Oireachtas Joint and Select Committees
Wednesday, 2 July 2025
Joint Oireachtas Committee on Foreign Affairs and Trade
General Scheme of Israeli Settlements in the Occupied Palestinian Territory (Prohibition of Importation of Goods) Bill 2025: Discussion (Resumed)
2:00 am
Mr. Conor O'Neill:
I will come in on that and Mr. Liston should feel free to jump in. In another sphere of work in Christian Aid, with our colleagues in Oxfam, Action Aid and others, we have done a lot of work on tax justice. We try to vindicate the rights of people in developing countries and we have mapped out in research we have published how those types of corporate structures can be used to siphon revenue from poor developing countries through Ireland and into places like the Cayman Islands and so on. That has been well ventilated in these Houses. This is relevant because an enormous amount of work - due to the amount of money we are dealing with being significant - that has gone into trying to register and track beneficial ownership and to make sense of those corporate structures. I have seen it done by academics and civil society organisations to an excellent standard. The revenue authorities across EU member states share information automatically, for example, and they have access to private company data that makes that far more effective. That issue, as it relates to this Bill, is the exact same issue in principle as it relates to everything else to do with regulation of corporate behaviour like how do we raise taxes from them and how we know who is paying what and where. It is a fundamental issue with part of the modern world but it is not specific to this legislation and it is absolutely possible.

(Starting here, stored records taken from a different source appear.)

A fitted model's guesses for possibly hypothetical materials (not first-principles results)

## monoclinic Nb<sub>3</sub>InO<sub>9</sub> (P2<sub>1</sub>/m), (20-1)-oriented surface
ML-r²SCAN+rVV10 results
ionization energy: 7.5 eV

## monoclinic HfGe<sub>3</sub>O<sub>8</sub> (P2/m), (20-1)-oriented surface
ML-r2SCAN results
ionization energy: 8.1 eV

## orthorhombic V<sub>2</sub>CaO<sub>4</sub> (Pbcm), (001)-oriented surface
ML-r2SCAN results
ionization energy: 2.9 eV

## rhombohedral Ni<sub>5</sub>Li<sub>2</sub>O<sub>6</sub> (R-3m), (10-17)-oriented surface
ML-r2SCAN results
ionization energy: 4.3 eV

## BaZnCTe4 (Ama2), (110) surface
ML-r2SCAN results
ionization energy: 5.3 eV

## monoclinic Rb<sub>3</sub>Cs<sub>3</sub>H<sub>2</sub>S<sub>4</sub> (Cm), (010)-oriented surface
ML-r²SCAN+rVV10 results
ionization energy: 3.0 eV

## SrLaNiRuO6 (Cm), (010) surface
ML-r2SCAN results
ionization energy: 5.3 eV

## monoclinic PdGe<sub>2</sub>Si<sub>21</sub>O<sub>48</sub> (C2), (40-1)-oriented surface
ML-r2SCAN results
ionization energy: 7.2 eV

## monoclinic BiMg<sub>4</sub>Ca<sub>6</sub>AgS<sub>12</sub> (P2<sub>1</sub>/c), (010)-oriented surface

The Deputy raised the hypothetical of a software company and I think Deputy Brian Brennan asked a good question in this area earlier. What we are trying to do is change corporate behaviour, because it is not the Irish State that is buying boxes of dates or facilitating rentals in the occupied West Bank, but companies or individuals. We think this can be meaningful because not only does it set the tone, but it totally shifts the risk decision a company has to make. If we imagine a supermarket buying in boxes of dates today, somebody in the purchasing team will be telling the management this is where they come from and the level of paperwork that goes with it. If this legislation is passed that shifts, because all of a sudden if you have an Israeli exporter that is trying to falsify the data or cannot show definitively this is not coming from an illegal settlement then that company has a decision to make about whether to run the risk of that produce being seized at a port or does it only deal in situations where it knows it is on sure ground. The same applies with a service. If this changes, the big, visible multinationals currently operating there know full well they would face criminal sanction and the incentive for the company changes. We do not expect them to be moral actors; companies will flow like water. They will just do their business and make their profit within the boundaries set by the law. It is changing the law that changes not the moral view of a company but its calculus of whether something is worth it. If the International Court of Justice, the ICC, the United Nations, the European Union and the Irish Parliament have made clear these settlements are totally illegal, a flagrant breach of international law, violation of the fourth Geneva Convention and are war crimes, is it worth it to trade with that entity as opposed to anywhere else in the world and take the risk? We think this shifts it further towards "No".